Phase 1 will connect Vientiane to Nong Khai and the SRT system, at an estimated project cost of US$40 million. The much more extensive Phase 2 would have provided Laos with international connections to the four other neighbouring countries, Cambodia, China, Burma (Myanmar) and Vietnam. Unfortunately, Pacific Transportation, an affiliate of Thailand's embattled Sahaviraya Group, and which was to have provided (or co-ordinated) most of the finance for the two-phase railway project in Laos, has fallen on very hard times.
Pacific Transportation had developed plans to purchase rolling stock and motive power from Australia, to operate block trains between Bangkok and Vientiane, over SRT tracks. In 1996, in conjunction with Pacific Transportation, SRT conducted special tests over the route, because the Australian rolling stock was oversize for the ruling SRT construction gauge. The results of these trial runs have not been made public, but Pacific Transportation officers believe them to be successful.

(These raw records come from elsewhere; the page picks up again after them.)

Relaxed structures: Au5Sb

One point defect at a time was put into Au5Sb: Sb vacancy; Au vacancy (next to 10 Au and 2 Sb); N interstitial. The perfect cell has 24 atoms. Its lattice was held, and the atoms relaxed.

A neutral Sb vacancy in Au5Sb (R32), 24-atom cell, relaxed in PBEsol (VASP):
{"group": "R32", "cell": {"a": 10.424, "c": 13.884}, "sites": [["Au", "6c", 0, 0, 0.3325], ["Au", "9e", 0, 0.1641, 0.5], ["Au", "9e", 0, 0.6616, 0.5], ["Au", "18f", 0.0104, 0.1675, 0.8344], ["Au", "18f", 0.0146, 0.5086, 0.6719], ["Sb", "9d", 0, 0.4923, 0]]}

A neutral Au vacancy (next to 10 Au and 2 Sb) in Au5Sb (R32), 24-atom cell, relaxed in PBEsol (VASP):
23
Lattice="0 -6.0181 -4.628 -5.2119 3.0091 -4.628 5.2119 3.0091 -4.628" pbc="T T T"
Au 0.967 -1.494 -11.575
Au 0.817 1.54 -11.575
Au 0.039 -0.003 -9.255
Sb 0.059 -2.85 -9.161
Au -2.608 -1.507 -9.206
Au 2.619 -1.502 -9.166
Au -0.01 2.956 -9.179
Au 0.937 -4.493 -6.954
Au -1.726 -3.036 -6.955
Au -1.661 0.017 -7.003
Au 3.423 -3.058 -6.93
Au 3.493 -0.024 -6.93
Au 0.816 1.447 -6.881
Au -1.75 3.031 -6.942
Au -0.008 -3.019 -4.718
Sb 2.439 -1.476 -4.723
Au -2.555 1.486 -4.705
Au 2.609 1.505 -4.678
Sb -2.604 -1.508 -4.628
Au -0.017 -0.035 -4.629
Sb -5.184 2.961 -4.628
Au 0.811 -1.584 -2.309
Au -1.742 0.062 -2.31

A neutral N interstitial in Au5Sb (R32), 24-atom cell, relaxed in PBEsol (VASP):
25
Lattice="0 -6.0181 -4.628 -5.2119 3.0091 -4.628 5.2119 3.0091 -4.628" pbc="T T T"
Au -1.773 -0.147 -11.588
Au -0.005 -0.045 -9.344
Sb 2.556 1.577 -9.251
Au -0.265 2.768 -9.275
Sb 5.086 -2.78 -9.19
Au -2.563 -1.524 -9.169
Sb 0.069 -3.089 -9.086
Au 2.562 -1.455 -9.087
N 0.878 4.473 -8.828
Au -4.392 -1.439 -6.963
Au -1.693 0.022 -6.955
Au 3.551 0.152 -7.019
Au -4.246 1.43 -7.007
Au 0.846 1.382 -6.958
Au 0.774 -1.456 -6.935
Au -1.753 3.001 -6.94
Au -1.92 -3.023 -6.83
Au 0.889 4.242 -6.712
Au -0.029 -2.954 -4.726
Sb 2.595 -1.594 -4.744
Au 2.571 1.486 -4.694
Au 0.037 -0.052 -4.569
Au -2.278 1.568 -4.606
Au -1.652 0.051 -2.243
Au 0.975 1.375 -2.239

A complex technical problem resides in the question of track gauges for Laos. Metre-gauge (1,000 mm) prevails in the railways of mainland southeast Asia, but the trunk railways of China are standardised on the generally more universal (and heavier) Standard 1,435-millimetre gauge. Thus to link Singapore to Kunming, via Malaysia, Thailand and Laos, somewhere there has to be a break of gauge.
The Lao solution, for the time being, is to install metre-gauge in the urgently needed Nong Khai-Vientiane link, but standard in the rest of the country, with, possibly, certain strategic alignments of dual-gauge track. But with four of its five neighbouring countries committed to metre-gauge, this may be open to question.
Construction of the Vientiane railway link was scheduled to start in early 1997, but ground still has to be broken. The current economic crisis means little hope of attracting international finance for infrastructure in southeast Asia.
But Lao ambitions to become landlinked, rather than landlocked, perhaps one day soon the 'Switzerland of Asia', remain undiminished. A possible spur is looming failure to agree more hydropower sales to Thailand. Thus the government of Laos has designated transportation infrastructure as a top national priority, with the rail link to Thailand topping the agenda.